### Supplied text ###

Adding threaded messaging, an important component in other services like Yammer, Citrix’s Podio and Convo, would level the playing field between collaboration services — and give Slack an opportunity to gobble up a much wider part of the field. Slack, as-is, is more like a tool for quickly building work-centric chat rooms with direct messaging integrated into it. Threaded comments would bring the service to another level, helping it become a more important part of the workflow and upending existing services.

Slack has attracted a lot of attention in Silicon Valley because of its dead-simple interface and tools. Adding additional tools, of course, carries the risk of feature-creep. But threaded messages are a critical component to other enterprise collaboration tools, and the service is going to need to find ways to usurp those services in order to attract new clients. And that includes attracting clients outside of Silicon Valley — where the company will have to find growth if it wants to become the truly massive business investors are betting on.

Slack is already one of the hottest enterprise startups in Silicon Valley, valued at $3.8 billion in its most recent financing round. In April last year, Slack was valued at $2.8 billion as part of its financing round, and the service has 2.7 million users. The promise of Slack is partly to reduce the clutter of email by making it easier to not only message other Slack users directly, but provide an extensive history of conversation that’s easily searchable.

There’s also a whole new ecosystem of third-party applications that are coming to the service in the form of bots and other third-party apps, in which the company also plans to invest, that will populate Slack’s own third-party app directory. All these additions, taken together, help the service become more powerful in the context of enterprise — which explains why Slack has attracted so much investor interest.

And this would help the service look less like a chat room and more like a true enterprise collaboration service — which could help attract even larger enterprise clients that rely on tools like threaded messages to get work done. As Slack picks up those larger enterprise clients, it can continue to scale its business, and thus invest in new tools and hire additional talent.

###

Problem requirements =
Going by the Slack text, decide whether each statement agrees with it. Reply yes or no to each and quote the words that settle it. (a) Slack was valued at $3.8 billion in its most recent financing round. (b) The service has 2.8 million users. (c) Adding additional tools carries no risk of feature-creep.

### Data under study ###

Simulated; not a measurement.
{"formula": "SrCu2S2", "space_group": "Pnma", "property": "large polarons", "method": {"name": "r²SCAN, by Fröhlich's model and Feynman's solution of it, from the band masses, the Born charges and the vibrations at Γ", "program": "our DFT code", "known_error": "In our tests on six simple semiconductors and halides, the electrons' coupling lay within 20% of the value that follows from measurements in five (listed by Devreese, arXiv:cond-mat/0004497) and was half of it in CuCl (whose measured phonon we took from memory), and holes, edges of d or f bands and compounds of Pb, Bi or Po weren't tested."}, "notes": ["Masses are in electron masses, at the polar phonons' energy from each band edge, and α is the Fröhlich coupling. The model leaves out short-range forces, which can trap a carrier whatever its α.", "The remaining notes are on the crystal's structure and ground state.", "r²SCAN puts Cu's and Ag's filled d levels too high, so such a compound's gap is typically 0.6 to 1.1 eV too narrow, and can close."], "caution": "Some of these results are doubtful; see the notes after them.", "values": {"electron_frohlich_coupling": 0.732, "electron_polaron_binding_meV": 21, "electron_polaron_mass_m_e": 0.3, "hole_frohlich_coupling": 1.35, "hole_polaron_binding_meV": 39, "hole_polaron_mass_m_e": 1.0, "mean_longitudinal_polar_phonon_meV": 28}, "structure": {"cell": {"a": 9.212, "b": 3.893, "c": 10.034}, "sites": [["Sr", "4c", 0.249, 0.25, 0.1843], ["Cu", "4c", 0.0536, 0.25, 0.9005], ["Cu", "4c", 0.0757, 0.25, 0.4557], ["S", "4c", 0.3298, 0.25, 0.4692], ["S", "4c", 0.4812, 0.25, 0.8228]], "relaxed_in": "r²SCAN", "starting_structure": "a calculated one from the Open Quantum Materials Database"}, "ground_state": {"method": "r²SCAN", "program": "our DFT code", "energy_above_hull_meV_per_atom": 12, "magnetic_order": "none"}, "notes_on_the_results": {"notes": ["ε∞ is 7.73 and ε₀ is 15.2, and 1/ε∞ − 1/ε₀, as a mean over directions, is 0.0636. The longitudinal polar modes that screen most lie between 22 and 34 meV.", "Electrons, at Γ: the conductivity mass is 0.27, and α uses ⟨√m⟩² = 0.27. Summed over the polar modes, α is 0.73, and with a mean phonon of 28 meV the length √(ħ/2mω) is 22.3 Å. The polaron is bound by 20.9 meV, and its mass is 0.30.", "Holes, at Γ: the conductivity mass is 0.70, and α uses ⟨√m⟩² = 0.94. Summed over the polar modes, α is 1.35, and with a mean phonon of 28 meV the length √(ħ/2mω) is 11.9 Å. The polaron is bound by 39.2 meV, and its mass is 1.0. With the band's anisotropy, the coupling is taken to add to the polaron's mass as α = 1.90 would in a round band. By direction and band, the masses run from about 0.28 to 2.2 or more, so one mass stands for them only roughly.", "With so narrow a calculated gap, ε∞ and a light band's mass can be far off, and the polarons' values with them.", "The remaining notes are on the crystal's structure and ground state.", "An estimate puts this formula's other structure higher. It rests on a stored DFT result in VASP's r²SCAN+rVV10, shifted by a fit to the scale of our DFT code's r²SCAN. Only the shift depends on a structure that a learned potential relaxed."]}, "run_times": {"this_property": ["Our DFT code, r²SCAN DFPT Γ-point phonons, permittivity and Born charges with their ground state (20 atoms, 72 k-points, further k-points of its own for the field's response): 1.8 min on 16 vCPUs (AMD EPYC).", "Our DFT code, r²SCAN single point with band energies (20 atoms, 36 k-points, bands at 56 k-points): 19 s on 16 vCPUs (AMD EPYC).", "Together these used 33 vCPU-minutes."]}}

###
### Data under study ###

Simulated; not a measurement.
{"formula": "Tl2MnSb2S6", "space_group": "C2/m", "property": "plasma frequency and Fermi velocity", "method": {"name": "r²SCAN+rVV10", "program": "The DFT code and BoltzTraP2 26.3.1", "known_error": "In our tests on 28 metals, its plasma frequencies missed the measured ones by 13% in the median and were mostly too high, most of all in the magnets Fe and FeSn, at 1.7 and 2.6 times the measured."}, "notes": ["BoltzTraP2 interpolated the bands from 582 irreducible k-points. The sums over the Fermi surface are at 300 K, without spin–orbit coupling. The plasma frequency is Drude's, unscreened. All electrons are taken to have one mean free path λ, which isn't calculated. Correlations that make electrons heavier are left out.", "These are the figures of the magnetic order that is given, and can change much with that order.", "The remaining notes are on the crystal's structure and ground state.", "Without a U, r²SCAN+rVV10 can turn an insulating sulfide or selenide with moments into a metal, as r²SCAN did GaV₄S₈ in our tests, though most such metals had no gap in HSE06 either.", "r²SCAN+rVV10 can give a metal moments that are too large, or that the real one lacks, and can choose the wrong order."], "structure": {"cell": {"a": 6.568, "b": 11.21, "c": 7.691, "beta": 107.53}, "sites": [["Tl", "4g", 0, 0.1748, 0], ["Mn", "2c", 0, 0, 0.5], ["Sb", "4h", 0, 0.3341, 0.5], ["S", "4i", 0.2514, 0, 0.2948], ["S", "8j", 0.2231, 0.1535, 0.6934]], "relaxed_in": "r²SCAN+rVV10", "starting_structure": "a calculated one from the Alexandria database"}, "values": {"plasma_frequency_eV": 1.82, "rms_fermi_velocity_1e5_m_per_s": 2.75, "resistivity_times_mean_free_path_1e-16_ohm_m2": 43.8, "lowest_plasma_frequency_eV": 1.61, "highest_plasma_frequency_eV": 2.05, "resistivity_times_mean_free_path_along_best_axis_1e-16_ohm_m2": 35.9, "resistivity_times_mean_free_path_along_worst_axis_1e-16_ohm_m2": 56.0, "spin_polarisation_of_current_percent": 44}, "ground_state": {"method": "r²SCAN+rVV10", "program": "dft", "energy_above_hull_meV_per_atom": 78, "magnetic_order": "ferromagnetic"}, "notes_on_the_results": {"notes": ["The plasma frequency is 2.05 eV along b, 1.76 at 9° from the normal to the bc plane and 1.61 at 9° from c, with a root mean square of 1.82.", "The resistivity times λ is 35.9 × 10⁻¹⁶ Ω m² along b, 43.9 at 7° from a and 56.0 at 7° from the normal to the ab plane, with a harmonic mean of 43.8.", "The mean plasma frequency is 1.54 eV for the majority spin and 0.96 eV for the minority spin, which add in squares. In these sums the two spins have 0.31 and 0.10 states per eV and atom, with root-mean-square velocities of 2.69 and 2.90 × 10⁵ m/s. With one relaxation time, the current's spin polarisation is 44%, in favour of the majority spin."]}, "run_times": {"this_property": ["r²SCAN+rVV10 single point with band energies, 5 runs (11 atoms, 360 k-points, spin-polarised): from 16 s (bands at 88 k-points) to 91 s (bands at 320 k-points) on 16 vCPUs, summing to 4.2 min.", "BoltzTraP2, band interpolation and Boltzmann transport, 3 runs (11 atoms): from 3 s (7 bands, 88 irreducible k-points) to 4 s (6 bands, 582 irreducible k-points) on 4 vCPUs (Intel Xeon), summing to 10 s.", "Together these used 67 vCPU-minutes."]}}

###

Response for this exercise =
(a) Yes: "valued at $3.8 billion in its most recent financing round".
(b) No: "the service has 2.7 million users".
(c) No: "Adding additional tools, of course, carries the risk of feature-creep."